|
|
|
|
|
by swyx
916 days ago
|
|
things I'd like a non-ML-researcher explanation of about Mamba: 1. what is the overall insight of state space models beyond transformers? (i know this is somewhat covered in the paper but still a bit inaccessible) 2. what was the incremental innovation/result that is making Mamba more successful/interesting than its predecessors? (S4, H3, Monarch etc) 3. what are the implications beyond subquadratic scaling of context? say if i don't really care about context length > 100k tokens. what other benefits are there - for example, is Mamba potentially more compute-efficient to train for a similar size of model/dataset? just offering 3 prompts for knowledgeable people to drop some alpha |
|
The overall insight of Mamba is to solve a longstanding problem with state space models. They are good at compressing the input context, but the compression of input into a hidden state erases information needed to make use of the context effectively as Transformers do.

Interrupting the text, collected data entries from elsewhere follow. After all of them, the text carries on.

DFT results

crystal & system & functional & remark & result \\
\hline
Ga in place of one Cu atom 2.5 Å below the Cu(110) surface & - & BEEF-vdW on rescaled rev-vdW-DF2 geometries & the same calculation in rev-vdW-DF2 missed its lab check on pure metals & E$_{form}$(Ga_Cu) with respect to GaH$_{3}$(g) − 3/2 H$_{2}$(g) and solid Cu -1.67 eV; impurity segregation energy, E(this site) − E(same site type 3.7 Å deep) 0.01 eV \\
stepped Ru(10$\bar{1}$5) with one Ru atom at a depth of 0.8 Å replaced by In & - & rev-vdW-DF2 & this method missed its lab check on pure metals & E$_{form}$(In_Ru) with respect to InH$_{3}$(g) − 3/2 H$_{2}$(g) and solid Ru -3.24 eV; impurity segregation energy, E(this site) − E(same site type 3.9 Å deep) -2.09 eV \\
Hf in place of one Co atom in the top plane of the ferromagnetic Co(0001) surface & - & r2SCAN+rVV10 on rescaled rev-vdW-DF2 geometries & the same calculation in rev-vdW-DF2 missed its lab check on pure metals & Hf-for-Co substitutional energy E$_{subst}$ (reference states: pure solid Hf, pure ferromagnetic solid Co) -0.26 eV; impurity segregation energy, E(this site) − E(same site type 4.0 Å deep) -0.66 eV \\
one substitutional boron atom on the molybdenum sublattice 2.4 Å below the hexagonal MoSi$_{2}$(10$\bar{1}$1) surface terminated by silicon & B moves off-site on relaxation & rev-vdW-DF2 & this method missed its lab check on pure metals; metastable, as the impurity lies lower away from the site & E$_{form}$(B_Mo) with respect to BH$_{3}$(g) − 3/2 H$_{2}$(g) and solid Mo 2.72 eV \\
Mg substituting for one Al atom at a depth of 4.7 Å in Al(111) & - & r2SCAN+rVV10 on rescaled rev-vdW-DF2 geometries & the same calculation in rev-vdW-DF2 missed its lab check on pure metals & substitutional formation energy E$_{form}$ (Mg supplied by solid magnesium, Al removed to solid aluminum) 0.19 eV \\
Hf substituting for one Ti atom at a depth of 1.0 Å in Si-terminated C54 TiSi$_{2}$(111) & unit cell with a < b < c & rev-vdW-DF2 & this method missed its lab check on pure metals; the clean surface is partly reconstructed & substitutional formation energy E$_{form}$ (Hf supplied by solid hafnium, Ti removed to solid titanium) 0.25 eV; impurity segregation energy, E(this site) − E(same site type 4.7 Å deep) -0.09 eV \\
substitutional Cl on the Ta site 3.7 Å below the N-terminated ε-TaN(10$\bar{1}$1) surface & Cl moves off-site on relaxation & BEEF-vdW on rescaled rev-vdW-DF2 geometries & the same calculation in rev-vdW-DF2 missed its lab check on pure metals; metastable, as a structure with a displaced host atom lies over 1 eV lower & formation energy of substitutional Cl on the Ta site relative to HCl(g) − 1/2 H$_{2}$(g) and Ta(s) 7.24 eV \\
Si-terminated PtSi(011) surface with one Si atom at 3.1 Å depth replaced by In & axis convention b < a < c & rev-vdW-DF2 & this method missed its lab check on pure metals & E$_{form}$(In_Si) with respect to InH$_{3}$(g) − 3/2 H$_{2}$(g) and solid Si -1.46 eV; impurity segregation energy, E(this site) − E(same site type 5.1 Å deep) -0.01 eV \\
substitutional nickel on an zirconium site in a-Ni$_{50}$Zr$_{50}$ & average over sites & r²SCAN & not checked against measurements; a learned potential made the glass; only 2 sites gave a value & formation energy of the substitutional atom, bulk Ni and Zr references 0.27 eV \\
Hf substituting for one Nb atom at a depth of 2.2 Å in Nb(110) & - & RPBE on rescaled rev-vdW-DF2 geometries & the same calculation in rev-vdW-DF2 missed its lab check on pure metals & substitutional formation energy E$_{form}$ (Hf supplied by solid hafnium, Nb removed to solid niobium) 0.27 eV; impurity segregation energy, E(this site) − E(same site type 4.6 Å deep) 0.01 eV \\
Si in place of one Ta atom 3.3 Å below the Si-terminated TaSi2(10-12) surface & - & BEEF-vdW on rescaled rev-vdW-DF2 geometries & the same calculation in rev-vdW-DF2 missed its lab check on pure metals; metastable, as a structure with a displaced host atom lies lower & substitutional formation energy E$_{form}$ (Si supplied by solid silicon, Ta removed to solid tantalum) 3.57 eV; impurity segregation energy, E(this site) − E(same site type 4.2 Å deep) -0.48 eV \\
substitutional gold on an titanium site in a-Ti$_{42}$C$_{17}$N$_{41}$ & average over sites & RPBE on r2SCAN geometries & not checked against measurements; a learned potential made the glass & formation energy of the substitutional atom, bulk Au and Ti references 4.95 eV \\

Their solution to this problem is to create what they call a selection mechanism. The mechanism is input-dependent, allowing the model to adjust its output at each step as the input changes. How they do this is by making a few of the state space variables input-dependent instead of input-invariant. They choose a few of the state space variables and attach linear layers and such to project the input onto the state space variable at each time step. The linear layers (etc) are obviously trained so that they know how to transform the input appropriately so that the model spits out useful output.
But making the state space variables input dependent creates a problem in terms of computation overhead. They fix the computation problem by designing a machine architecture-aware algorithm that makes the most of modern GPU memory architecture, avoiding moving things in and out of HBM as much as possible.
Tri Dao came up with Flash Attention, which is basically a way to use hardware more efficiently in a Transformer. So this is his jam 100%.
I know this doesn’t add much to understanding the paper, but hopefully it’s better than nothing.